ERASER: Efficient RTL FAult Simulation Framework with Trimmed Execution Redundancy
Jiaping Tang, Jianan Mu, Silin Liu, Zizhen Liu, Feng Gu, Xinyu Zhang, Leyan Wang, Shenwen Liang, Jing Ye, Huawei Li, Xiaowei Li
TL;DR
This paper tackles the high cost of RTL fault simulation by identifying and eliminating implicit execution redundancy in behavioral nodes, which are often masked by traditional input-based checks. It introduces Eraser, a framework that combines runtime execution-path analysis with explicit redundancy detection to comprehensively prune redundant simulations and coordinate efficient fault propagation across RTL graphs.
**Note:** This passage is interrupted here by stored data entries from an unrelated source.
hexagonal Tc(10-10)/tetragonal TaTe₄(110) stack, lattice match 2
functional: ML-r2SCAN+rVV10
remark: this method failed a lab check
ideal work of separation: 1.9 J/m2

cubic Na₂O(111)/rhombohedral RbLuS₂(0001) stack
functional: ML-r2SCAN+rVV10
remark: this method failed a lab check
ideal work of separation: 0.4 J/m2

Pm-3m ScAl3(100) on P63/mcm Zr5Al3C(10-10)
functional: ML-r2SCAN+rVV10
remark: this method failed a lab check
ideal work of separation: 2.8 J/m2

tetragonal Mg₂NF(001)/tetragonal ZrO₂(101) stack
functional: ML-r2SCAN+rVV10
remark: this method failed a lab check
ideal work of separation: 1.3 J/m2

cubic BaO(100)/cubic Xe(111) stack
functional: ML-r2SCAN+rVV10
remark: this method failed a lab check
ideal work of separation: 0.2 J/m2

P-1 In4Sn3O12(001) on Fm-3m TiN(100)
functional: ML-r2SCAN+rVV10
remark: this method failed a lab check
ideal work of separation: 2.1 J/m2

tetragonal Mo₂N(001)/orthorhombic Sn₂S₃(001) stack
functional: ML-r2SCAN+rVV10
remark: this method failed a lab check
ideal work of separation: 1.7 J/m2

tetragonal AlInP₂(112) [zincblende (110)]/cubic MgPd(100) stack
functional: ML-r2SCAN+rVV10
remark: this method failed a lab check
ideal work of separation: 2.2 J/m2

P4/mbm Ta3B2(110) on F-43m AlSb(110)
functional: ML-r2SCAN+rVV10
remark: this method failed a lab check
ideal work of separation: 2.8 J/m2

P6/mmm HfB2(10-11) on I-42d AgInS2(101)
functional: ML-r2SCAN+rVV10
remark: this method failed a lab check
ideal work of separation: 1.8 J/m2

Fm-3m CdF2(110) on C2/m MnPS3(001)
functional: ML-r2SCAN+rVV10
remark: this method failed a lab check
ideal work of separation: 0.4 J/m2

orthorhombic CaMnO₃(001)/hexagonal NbSi₂(0001) stack
functional: ML-r2SCAN+rVV10
remark: this method failed a lab check
ideal work of separation: 3.3 J/m2

P63/mmc Li3As(0001) on R-3m CdCl2(0001)
functional: ML-r2SCAN+rVV10
remark: this method failed a lab check
ideal work of separation: 0.3 J/m2

P-62m SrAs(10-10) on Pmc21 InGaN2(110) [wurtzite (10-10)], fit 4
functional: ML-r2SCAN+rVV10
remark: this method failed a lab check
ideal work of separation: 1.6 J/m2

cubic SrF₂(110)/tetragonal MgGeP₂(110) stack
functional: ML-r2SCAN+rVV10
remark: this method failed a lab check
ideal work of separation: 0.8 J/m2

Pnma YScO3(110) on Cmcm InVO4(011), fit 2
functional: ML-r2SCAN+rVV10
remark: this method failed a lab check
ideal work of separation: 1.7 J/m2

cubic AgI(110)/trigonal Zr₅Te₆(11-20) stack
functional: ML-r2SCAN+rVV10
remark: this method failed a lab check
ideal work of separation: 0.9 J/m2

R-3m KPrS2(0001) on R-3m Sb(0001), fit 2
functional: ML-r2SCAN+rVV10
remark: this method failed a lab check
ideal work of separation: 0.2 J/m2

hexagonal VP(10-10)/tetragonal Ti₄O₅(100) stack
functional: ML-r2SCAN+rVV10
remark: this method failed a lab check
ideal work of separation: 2.3 J/m2

cubic PrMg(100)/TiO₂(101) [I4₁/amd] stack
functional: ML-r2SCAN+rVV10
remark: this method failed a lab check
ideal work of separation: 2.4 J/m2

rhombohedral Th₃N₄(0001)/cubic Ti₂C(100) stack
functional: ML-r2SCAN+rVV10
remark: this method failed a lab check
ideal work of separation: 2.7 J/m2

cubic Au(111)/tetragonal ZnAl₂Se₄(100) stack
functional: ML-r2SCAN+rVV10
remark: this method failed a lab check
ideal work of separation: 0.7 J/m2

hexagonal AlB₂(10-12)/rhombohedral LaSb₅O₁₂(10-14) stack
functional: ML-r2SCAN+rVV10
remark: this method failed a lab check
ideal work of separation: 2.8 J/m2

tetragonal ZrO₂(100)/orthorhombic Ca₂Si(011) stack
functional: ML-r2SCAN+rVV10
remark: this method failed a lab check
ideal work of separation: 1.7 J/m2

Ag₅La₃ in Fmm2, orthorhombic was studied in ML-r2SCAN, where its imaginary part of the interband dielectric function at 0.75 eV equals 59.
Output of a DFT surrogate for known or invented materials:

Compound, Symmetry, System, Theory, Remark, Result
RbIn2GaTh3Sn3(001), "Immm, orthorhombic", -, ML-r2SCAN+rVV10, -, work function 1.62 eV
glassy tellurium hafnium oxynitride (Te0.58Hf0.42O0.8N0.8), -, -, ML-r2SCAN+rVV10, a learned potential made the glass, formation energy -1.50 eV/atom
HgxCd1−xTe (x = 0.625)/In0.1875Al0.8125P0.25Sb0.75 heterostructure on MgS0.3125Te0.6875(001), -, -, ML-HSE06 + spin-orbit coupling, this method failed a lab check, electron barrier from the first layer into the second 0.91 eV
Nb, -, Ti at infinite dilution, ML-r2SCAN, -, heat of solution from its element 0.20 eV
NbW on amorphous Al2O3, -, -, ML-r2SCAN, a learned potential made the glass, unrelaxed work of separation 2.72 J/m²
H4C14I3N2Cl3, "P21/c, monoclinic", -, ML-r2SCAN+rVV10, -, electron effective mass 3.8 m_e
SrCr2O4, "Fd-3m, cubic", -, ML-r2SCAN, -, estimated band gap 2.35 eV
ZnMnGa4S8, "P-4, tetragonal", -, ML-r2SCAN, -, static dielectric constant 8.6
NaLi3SiO4, "I41/a, tetragonal", nitrogen-for-oxygen substitution (N_O), ML-r2SCAN with HSE06 band edges, further charges may be stable, transition level above valence band (+1/0) 1.52 eV
AlGaN2 (000-1)/YPt2 interface, -, -, ML-r2SCAN with HSE06 band edges, this method failed a lab check, electron barrier 1.37 eV
monoclinic Sr2Ru3O10 (100)/orthorhombic P (010) stack, -, -, ML-r2SCAN+rVV10, this method failed a lab check, work of separation 0.61 J/m²
In2Cu17, P63/mmc, -, "ML-r2SCAN, quasi-harmonic to first order", -, mean linear thermal expansion at 300 K by r2SCAN 16.4 10⁻⁶/K
L12 TmIn3 (100)/sulvanite-type Cu3VSe4 (100) contact, -, -, ML-r2SCAN+rVV10 with HSE06 band edges, this method failed a lab check; 4f levels left out, electron barrier 0.45 eV
Zn5C4Se(11-20), "P3m1, trigonal", -, an ML model of the study of adsorption in HSE06 (starting from r2SCAN+rVV10's structures), -, adsorption energy of O by HSE06 0.28 eV
Ti5Ga6Cu4Ru5, "Fm-3m, cubic", -, ML-r2SCAN, -, plasma frequency 2.13 eV
BaFeB4, "I4/mmm, tetragonal", -, ML-r2SCAN, -, shear modulus 84 GPa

# Values estimated by a neural network for materials that may not exist (not simulated directly)

| formula | space group | functional | remark | maximum zone-center phonon frequency (no LO-TO splitting) [cm^-1] |
|---|---|---|---|---|
| orthorhombic Ba$_8$Zr$_3$Sb$_4$O$_{24}$ | Cmmm, orthorhombic | ML-r2SCAN | without LO-TO splitting | 814 |
| monoclinic Rb$_3$Fe$_2$CuO$_6$ | P2$_1$, monoclinic | ML-r2SCAN+U | without LO-TO splitting | 730 |
| monoclinic Ba$_2$LuIrO$_6$ | P2$_1$/c, monoclinic | ML-r2SCAN | without LO-TO splitting | 775 |
| monoclinic Ra$_8$In$_8$O$_{19}$ | Cm, monoclinic | ML-r2SCAN | without LO-TO splitting | 653 |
# Values estimated by a neural network for possibly hypothetical materials (not calculations)

| crystal | method | result |
|---|---|---|
| Fm-3m Pt(100) on Fm-3m Fe(100), fit 3 | ML-r2SCAN+rVV10 | ΔΦ (Pt relative to Fe) 1.93 eV |
| P63/mmc NbSe2(0001) on I4/m Nb5Te4(110) | ML-r2SCAN+rVV10 | ΔΦ (NbSe2 relative to Nb5Te4) 1.84 eV |
| L10 MnPt (101) on tetragonal Ti5Se4 (100) | ML-r2SCAN+rVV10 | ΔΦ (MnPt relative to Ti5Se4) 1.37 eV |
| rhombohedral Ni3S2 (10-11) on cubic Ni3Ge (100) | ML-r2SCAN+rVV10 | ΔΦ (Ni3S2 relative to Ni3Ge) -0.34 eV |
| L12 ScRh3 (100) on orthorhombic SrSn (001), coincidence cell 3 | ML-r2SCAN+rVV10 | ΔΦ (ScRh3 relative to SrSn) 1.58 eV |
| hexagonal NbN (10-10) on orthorhombic ScSi (111) | ML-r2SCAN+rVV10 | ΔΦ (NbN relative to ScSi) 1.45 eV |
| Fd-3m ZrW2(110) on Fm-3m Cu(110), fit 2 | ML-r2SCAN+rVV10 | ΔΦ (ZrW2 relative to Cu) -0.47 eV |
| Fd-3m TiW(111) [bcc (111)] on Fm-3m Pt(111) | ML-r2SCAN+rVV10 | ΔΦ (TiW relative to Pt) -2.28 eV |
| I4/mmm In(001) on Fm-3m Cu(111), fit 2 | ML-r2SCAN+rVV10 | ΔΦ (In relative to Cu) -0.90 eV |
| hexagonal Sc5Si3 (10-10) on orthorhombic BaPd (010) | ML-r2SCAN+rVV10 | ΔΦ (Sc5Si3 relative to BaPd) 1.39 eV |
| hexagonal TaB2 (0001) on rhombohedral Bi3Se4 (0001) | ML-r2SCAN+rVV10 | ΔΦ (TaB2 relative to Bi3Se4) 0.17 eV |
| R-3m Bi3Se4(0001) on P63/mmc Pm(0001), fit 2 | ML-r2SCAN+rVV10 | ΔΦ (Bi3Se4 relative to Pm) 1.54 eV |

Approximate values from a learned model

K2SiBi2Se6 in R3 by ML-r²SCAN+rVV10 → shear modulus μ 10.7 GPa
Tm2Te4SO14 in P-1, substitutional As on the S site (As_S) by ML-HSE06 (remark: further charges may be stable; 4f levels left out) → (0/-) CTL above the VBM 1.16 eV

A fitted model's guesses for materials that may not exist.

With ML-HSE06, we obtain for the (010) surface plane of AgTaO3 (silver tantalate) in Pnma, No. 62 (from the bulk band edges) an ionization potential of 6.46 eV. With ML-r2SCAN, we obtain for Mg4P6ON12 in I-43m, No. 217 a hole effective mass m_p* of 3.9 m₀.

Estimates, from a fitted model

For each compound: ML-estimated Debye temperature θ_D [K]; ML-estimated shear modulus [gigapascals]
TaSe1.7S0.3 201 28.5
Sm2Si3Ag2 352 59
Pr5InNi2Pt14 241 60
Gd0.25Y3.75PdSc 212 22.4
Sr5In4Bi5 147 18.2
CeRh2Ta 189 34.7
Mo6Pd6C 381 98
MgSiAg 356 41.6
Tb2CrPt5Si2 262 67
Ce0.89Y0.11 136 13.3
TaSe0.76Te1.24 162 23.5
Ta2V3.5Si0.5 360 83
Tb5Ir2Ga4 256 44.3
Sr2Ni2CuAs2O2 268 43.2
NiS1.36Se0.64 354 48.7
Sr3Si8 412 38.4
# Estimates from a network trained on simulations for real and hypothetical materials

[ML-HSE06] Rb2Dy6Ge3PtBr6F6 (space group C2/c, No. 15): electronic permittivity = 5.77
[ML-HSE06] SnGe2Si (space group I-42d, No. 122): electronic permittivity = 15.1
[ML-r2SCAN] Ba2Nd2Sb4Se12O3 (space group P21/c): electronic permittivity by r2SCAN = 7.91
[ML-HSE06] Sb4Rh4SeS3 (space group Pmn2_1, No. 31): electronic permittivity = 16.3
[ML-HSE06] Li2Zr(NH2)6 (space group C2/c): electronic permittivity = 2.83
[ML-HSE06] Pb2CaSe3 (space group P-3m1, No. 164): electronic permittivity = 9.8
[ML-r2SCAN] Sn3Zr2O7 (space group Ccce, No. 68): electronic permittivity by r2SCAN = 5.78
[ML-r2SCAN] CsRuClO6 (space group C2, No. 5): electronic permittivity = 3.70
[ML-r²SCAN+U and HSE06] Y5Mo2S12 (space group Pmn2_1, No. 31): electronic permittivity = 8.0
[ML-r2SCAN] Bi(ClO3)(SO4) (space group P2_1/c, No. 14): electronic permittivity by r2SCAN = 3.31
[ML-r²SCAN and r²SCAN+rVV10] In6GeTeSe9 (space group P-42_1c, No. 114): electronic permittivity = 7.64
[ML-r2SCAN] Hg2SiSe4 (space group I-4, No. 82): electronic permittivity by r2SCAN = 8.4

Estimates, from a fitted model

Columns: ML-estimated out-of-plane lattice constant [Å]; ML-estimated thermal conductivity k [W/(cm K)]
CdSrSi (P-62m) | 5.09, 0.0184
CuY3GeSe7 (P63) | 5.72, 0.0091
NdAu2.7Te0.3Al7 (R-3c) | 21.40, 0.185
MgNdPS (R-3m) | 22.26, 0.0294
Pt4Zn8Yb16Sr17O57 (I4/m) | 6.38, 0.0229
EuCo1.9Ni0.1As2 (I4/mmm) | 10.96, 0.097
NbVO5 (P4/n) | 4.693, 0.0388
hexagonal InErO3 | 11.55, 0.091
Sr2Ga2GeH2O8 (I-4) | 7.91, 0.0179
Ba2MnZn2P2O2 (I4/mmm) | 21.16, 0.0197
CdFe2Ta2(AsO4)6 (R-3) | 16.26, 0.0290
VFe6O12 (R-3) | 9.42, 0.051
BiAgSiO4 (I-4) | 9.51, 0.0100
RbLiSe (P4/nmm) | 7.50, 0.0158
Li0.81Ag0.19GaSe2 (I-42d) | 11.06, 0.0174
AgMoF6 (R-3) | 13.48, 0.0093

Properties predicted by machine learning for real and hypothetical materials (not simulated directly).

Calculations on Hf2Eu (#194) with ML-r2SCAN yield a mass density of 11 g cm⁻³.

Calculations on C14H16YNS2 (P-1) with ML-r2SCAN+rVV10 yield a mass density of 1.6 g cm⁻³.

Empirical results show Eraser achieves average speedups of 3.9× against a commercial tool and 5.9× against an open-source baseline while preserving fault coverage, demonstrating practical impact for functional safety verification in automotive and SoC design. The approach meaningfully reduces design-cycle time for RTL-level fault simulation, enabling closer-to-realistic fault coverage assessment without prohibitive computational costs.
Abstract
As intelligent computing devices increasingly integrate into human life, ensuring the functional safety of the corresponding electronic chips becomes more critical. A key metric for functional safety is achieving a sufficient fault coverage. To meet this requirement, extensive time-consuming fault simulation of the RTL code is necessary during the chip design phase.The main overhead in RTL fault simulation comes from simulating behavioral nodes (always blocks). Due to the limited fault propagation capacity, fault simulation results often match the good simulation results for many behavioral nodes. A key strategy for accelerating RTL fault simulation is the identification and elimination of redundant simulations. Existing methods detect redundant executions by examining whether the fault inputs to each RTL node are consistent with the good inputs. However, we observe that this input comparison mechanism overlooks a significant amount of implicit redundant execution: although the fault inputs differ from the good inputs, the node's execution results remain unchanged. Our experiments reveal that this overlooked redundant execution constitutes nearly half of the total execution overhead of behavioral nodes, becoming a significant bottleneck in current RTL fault simulation. The underlying reason for this overlooked redundancy is that, in these cases, the true execution paths within the behavioral nodes are not affected by the changes in input values. In this work, we propose a behavior-level redundancy detection algorithm that focuses on the true execution paths. Building on the elimination of redundant executions, we further developed an efficient RTL fault simulation framework, Eraser.Experimental results show that compared to commercial tools, under the same fault coverage, our framework achieves a 3.9 $\times$ improvement in simulation performance on average.